[Assignment]
According to the outage report, what did the team disable around 8:30pm so that all servers could come back online at once?

Document excerpt Block Start

First and foremost - we are sorry. The team worked hard all weekend and into Monday to keep services up and running, but we simply couldn't locate the root causes quickly enough. We let you down.
Starting Friday (4/24) at around 7pm we started noticing a traffic spike. By about 8pm that spike had overwhelmed the core server cluster and the traffic was still growing. Our servers have a great method for detecting system errors and triggering a reboot. Unfortunately, every running server, sensing that they were running at 1,000% of their nominal capacity, decided to restart at the same time triggering the first outage. As the servers rebooted, each coming online at different moments, the server would begin to serve all traffic. This drove it back up to 1,000s of times it's normal capacity. Which, of course, causes it to reboot putting the servers into a never-ending cycle of restarting.
Finally, around 8:30pm, we disabled our primary load balancer to allow all servers to come back online at once. We also added several very large, high-capacity servers to the mix to deal with the additional traffic. This seemed to solve the problem, for a bit at least.
Saturday started without issue, but around 1pm traffic started to kick back up. It again overwhelmed the core servers, but the high-capacity servers we added the previous day were able to handle the extra traffic.
Fortunately, we also had the report logs processed from the previous day's incident. From there we were able to see that, at one point, over 85% of all of our traffic was coming from a single IP address. Tracing this address back to the source, we determined that it was an over-active search indexer at one client's university. Being Saturday afternoon, and we were unable to contact their campus IT staff to stop the search indexer, we were left with one option - block the indexer.
Blocking it on both our front-end cache server and the core web servers seemed to have done the trick. Everything calmed right back down - even to the point of being able to shutdown the high-capacity servers.
We felt confident that the problem had been identified and at least stopped for now. We continued to monitor the infrastructure all afternoon and late into the evening looking for spikes. There were no significant spikes for 24 hours.
You can then imagine our surprise when a handful of sites started to report connectivity issues. Collating the reports, we found one commonality - all of the affected sites shared a database server (of which we have 3). Checking the server, we found it was at 600% its normal capacity, and at the very limit of its ability to function.

Document excerpt Block End
Data extract Block Start

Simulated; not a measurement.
{"formula": "NaYZrS4", "space_group": "P2/m", "property": "band gap", "method": {"name": "HSE06, without phonons or spin–orbit coupling, but for the values that name the coupling", "program": "dft", "known_error": "In our tests on 150 semiconductors to which it gave 1 to 4 eV, HSE06 missed the measured gap by 0.3 eV on average, and was up to about 1 eV too narrow in ionic ones."}, "values": {"band_gap_eV": 2.0, "gap_type": "direct", "valence_top_at": "Γ", "conduction_bottom_at": "Γ", "least_direct_gap_eV": 2.0, "band_gap_with_spin_orbit_eV": 1.98}, "structure": {"cell": {"a": 6.598, "b": 3.855, "c": 6.989, "beta": 107.8}, "sites": [["Na", "1a", 0, 0, 0], ["Y", "1f", 0, 0.5, 0.5], ["Zr", "1g", 0.5, 0, 0.5], ["S", "2m", 0.255, 0, 0.7186], ["S", "2n", 0.2774, 0.5, 0.2794]], "relaxed_in": "r²SCAN", "starting_structure": "a calculated one from the Materials Project"}, "ground_state": {"method": "r²SCAN", "program": "dft", "energy_above_hull_meV_per_atom": 45, "band_gap_eV": 1.46, "magnetic_order": "none"}, "notes_on_the_results": {"notes": ["The gap with spin–orbit coupling is HSE06's, less the 0.02 eV that the coupling takes from the gap in r²SCAN on this structure."]}, "run_times": {"this_property": ["HSE06 single point with band energies (7 atoms, 96 k-points, bands at 6 k-points): 19 s on 16 vCPUs (Intel Xeon).", "r²SCAN+SOC single point with band energies (7 atoms, 54 k-points, with a search for the band edges over many further k-points): 3 s on 16 vCPUs (AMD EPYC).", "Together these used 5.9 vCPU-minutes.", "Of these, the runs added for a study of the band edges with spin–orbit coupling (methods run: r²SCAN+SOC) used 48 vCPU-seconds.", "A calculation may also rest on runs that weren't added for it."]}}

Data extract Block End

[Answer to this exercise]
Their primary load balancer.